12. You do not need to have all your insured eggs in one basket. Car A can be insured at ABC, car B at insurer XYZ, your household contents at insurer HJK, etc. However, you can sometimes get discounted insurance should you have more than one item insured by a single insurer.
13. Perhaps most importanly of all, the premium you are first given is generally not the best premium that is possible from any given insurer. In fact, if you negotiate, even a subsequent quotation may still be more than the lowest premium possible. After obtaining a quotation from ABC, point out to the insurer that XYZ Company has offered a lower rate and state the lower rate. If need be and you have the stomach for it, revert to XYZ and try to obtain a better deal from them, thereafter perhaps even revert back to ABC again. In this case it certainly helps if you are a low risk client.

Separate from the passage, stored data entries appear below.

Simulation summary

Task: estimate the PET-OMAD-S (machine-learned potential) result for Pd$_{3}$Zn (space group P6$_{3}$/mmc).
Answer: E$_{f}$ -0.32 eV atom⁻¹

Q: What does DFT-PBEsol give for the (11-20) surface of HfWN2 (space group P-6m2) (7.3 Å film)?
A: The WF is 3.90 eV.

Q: What does DFT (LDA) give for a neutral Cr vacancy in rhombohedral CrCl3 (space group R-3) (32-atom cell)?
A: The net magnetic moment of the simulation cell (spin only) is 18 μB and the maximum site-projected spin moment is 3.092 μB.

Task: estimate the DFT-PBE result for Sr2HfTiO6 (space group I4/m) (remark: doubtful).
Answer: electron effective mass 0.82 m0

I responded to the Outsurance radio campaign offering a R400 payment if they could not beat my current insurance premium. Knowing that up front that they would want to be told my current monthly premium, I realistically expected that they would offer me a small saving, but that it would not warrant me taking up their offer. As anticipated that is exactly what happened. I then began the negotiation process pointing out my low risk status, etc. and obtained an improved quotation that did in fact warrant me switching. I took out out the policy, which I was partly pressurised into doing because the quote I was given was “only valid now”. I then reverted to my current insurer, Miway and told them that I was considering cancelling my insurance and switching to Outsurance because of an reduced monthly premium that was very appealing. The Miway consultant “spoke to his manager” and offered me an even better premium, and so I decided to stick with them. I then immediately telephoned Outsurance again and cancelled the new policy I had just taken-out with them.

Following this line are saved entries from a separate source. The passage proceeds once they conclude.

DFT results

diantimony tritelluride (Sb2Te3) (R-3m, rhombohedral) by optB88-vdW => cell volume per atom 34.4 Å³ per atom; vs measured: volume 31.97 Å³/atom (302 K, diffraction)
Ga1 Si1 (I-4m2, tetragonal) by DFT (PBE) => cell volume per atom 17.2 Å³ per atom
MgAg2Al (Fm-3m) by DFT (r2SCAN) => cell volume per atom 16.8 Å³ per atom
ordered In0.75Al0.25N (P3m1, trigonal) by DFT (PBEsol) => cell volume per atom 14.2 Å³ per atom
BNT (NaBiTi2O6) (R3, rhombohedral) by MACE-MPA-0 (machine-learned potential) => cell volume per atom 12.1 Å³ per atom
CuAu-ordered Ga2AsSb (P-4m2), +1.5% uniaxial strain along [001] by DFT (PBE) => cell volume per atom 26.9 Å³ per atom
ordered Ta1.5Nb0.5O5 (Pm, monoclinic) by PET-OMAD-S (machine-learned potential) => cell volume per atom 13.8 Å³ per atom
B2 IrAl (Pm-3m), at 5 GPa by SCAN => cell volume per atom 12.8 Å³ per atom
Na8 O12 Sn1 Ti3 (C2, monoclinic), at a pressure of 8 GPa by DFT (PBEsol) => cell volume per atom 10.5 Å³ per atom
Co1 Ni1 Si4 (R-3m, rhombohedral), -0.75% uniaxial strain parallel to [11-20] by DFT (PBE) => cell volume per atom 13.0 Å³ per atom
Hf1 Se6 Sn2 (P-3m1, trigonal) by rev-vdW-DF2 => cell volume per atom 25.9 Å³ per atom
C1 Hf1 N1 Ti1 (R3m, rhombohedral) by SevenNet-l3i5 (machine-learned potential) => cell volume per atom 11.1 Å³ per atom
Sn2SbTaO6 (Pmm2) by DFT (PBEsol) => cell volume per atom 15.0 Å³ per atom
Mo2 Nb1 Ti1 (Imm2, orthorhombic), +0.8% uniaxial strain parallel to [100] by PET-OMat-S (machine-learned potential) => cell volume per atom 16.5 Å³ per atom
ordered CuTe0.5Se0.5 (P3m1, trigonal) by MACE-MPA-0 (machine-learned potential) => cell volume per atom 22.3 Å³ per atom
Co1 H3 Sn1 (Cmcm, orthorhombic), at a pressure of 4 GPa by rVV10 => cell volume per atom 10.1 Å³ per atom
Cr1 Mo1 N2 (Pnnm, orthorhombic) by SevenNet-l3i5 (machine-learned potential) (remark: doubtful: the cells may differ in a second way, such as a distortion that only some of them made, so their differences needn't come from the stated change) => cell volume per atom 9.2 Å³ per atom
Al2 La1 O6 Y1 (I-42m, tetragonal), at a pressure of 4.5 GPa by DFT (PBEsol) => cell volume per atom 10.2 Å³ per atom
strontium hydride fluoride (SrHF) (F-43m, cubic), (001)-plane biaxial strain: +0.75% by DFT (PBEsol) => cell volume per atom 16.2 Å³ per atom
Au1 Mn1 (Pm-3m, cubic) by DFT (PBEsol) => cell volume per atom 15.4 Å³ per atom
21R-carborundum, +4.5% uniaxial strain parallel to [0001] by Tersoff (force field) => cell volume per atom 10.5 Å³ per atom; vs measured: unstrained SiC (P3m1): volume 10.34 Å³/atom (diffraction)
Zr2Zn (I4/mmm) by WC => cell volume per atom 19.7 Å³ per atom
Hf1 S2 Se2 Sn1 (Pm, monoclinic), at a pressure of 3 GPa by PBE+D3(BJ) => cell volume per atom 22.1 Å³ per atom
WC-type niobium(III) nitride (P-6m2, hexagonal), (10-10)-plane biaxial strain: -2.4% by PET-OMat-S (machine-learned potential) => cell volume per atom 10.7 Å³ per atom; vs measured: unstrained NbN (P-6m2): volume 10.44 Å³/atom (diffraction)
orthorhombic palladium monosilicide by DFT (PBEsol) => cell volume per atom 14.5 Å³ per atom; vs measured: volume 14.65 Å³/atom (diffraction)
Dy1 Y1 (P-6m2, hexagonal), +2.4% uniaxial strain parallel to [0001] by PET-OMat-S (machine-learned potential) => cell volume per atom 32.7 Å³ per atom
grattarolaite (Fe3PO7) (R3m), -1.2% biaxial strain in the (0001) plane by PET-OMat-S (machine-learned potential) (remark: not the ground state) => cell volume per atom 12.0 Å³ per atom; vs measured: unstrained Fe3PO7 (R3m): volume 11.54 Å³/atom (diffraction)
C7 Pb1 Si4 (P-6, hexagonal), at a pressure of 1 GPa by DFT (LDA) => cell volume per atom 13.0 Å³ per atom
Fe2 Hf1 O6 Sr1 (P4/mmm, tetragonal) by DFT (LDA) => cell volume per atom 9.8 Å³ per atom
bazirite (barium zirconium trisilicate), (0001)-plane biaxial strain: -1.5% by rigid-ion Morse (force field) => cell volume per atom 14.4 Å³ per atom
As2 Ca1 Mg2 (P-3m1, trigonal), (0001)-plane biaxial strain: +0.8% by PBE+D4 => cell volume per atom 23.7 Å³ per atom; vs measured: unstrained As2 Ca1 Mg2 (P-3m1): volume 23.26 Å³/atom (diffraction)
CaY2CrO6 (R-3), -3% biaxial strain in the (0001) plane by PET-OMat-S (machine-learned potential) => cell volume per atom 12.5 Å³ per atom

I received a letter from Dial Direct who are responsible for my buildings insurance, stating (not directly) that my monthly premium would increase by 22% from the 1st of March 2013 and that this was a “market-related” increase. This also despite me being claim free for the past year – in fact I have never once claimed on my buildings insurance. Before even contacting Dial Direct I started phoning around to obtain improved quotes. I started by contacting the Telesure Group (under which Dial Direct fall). I was told by the consultant I spoke to that First for Women would give me the best premium on building cover, this despite the fact that I am not of that fair gender. She gave me a quote which was less than my original Dial Direct premium, let alone my new premium, and I said I would first speak to a Dial Direct consultant before taking up her offer. Not mentioning the offer I had from First for Women, I spoke to a consultant in the Dial Direct retentions department who reduced my monthly premium and gave me an offer that was about 3% more than my current Dial Direct premium (before their 22% increase). I accepted this. The First for Women consultant then telephoned me and I decided to take up her offer which was 10% less than the improved premium that Dial Direct had just offered me. It was also sweetened by the fact that the initial joining fee would be waived completely (originally I was told I would be charged 50% of my monthly premium, but that their normal joining fee is 100% of the monthly premium). I telephoned Dial Direct to cancel my insurance and they came in even lower – 20% less than their “improved offer” (i.e. following the 3% increase) and a whopping 32% less than the new amount they originally were going to charge me from the 1st of March! I quite obviously decided not to cancel my Dial Direct policy and instead telephoned First for Women again and cancelled the new policy I had just taken out with them. I asked why Dial Direct had had increased my monthly premium so substantially, and why they could drop it twice thereafter when I negotiated, and I could not obtain an acceptable answer, the best being that “we do not want to lose your business”.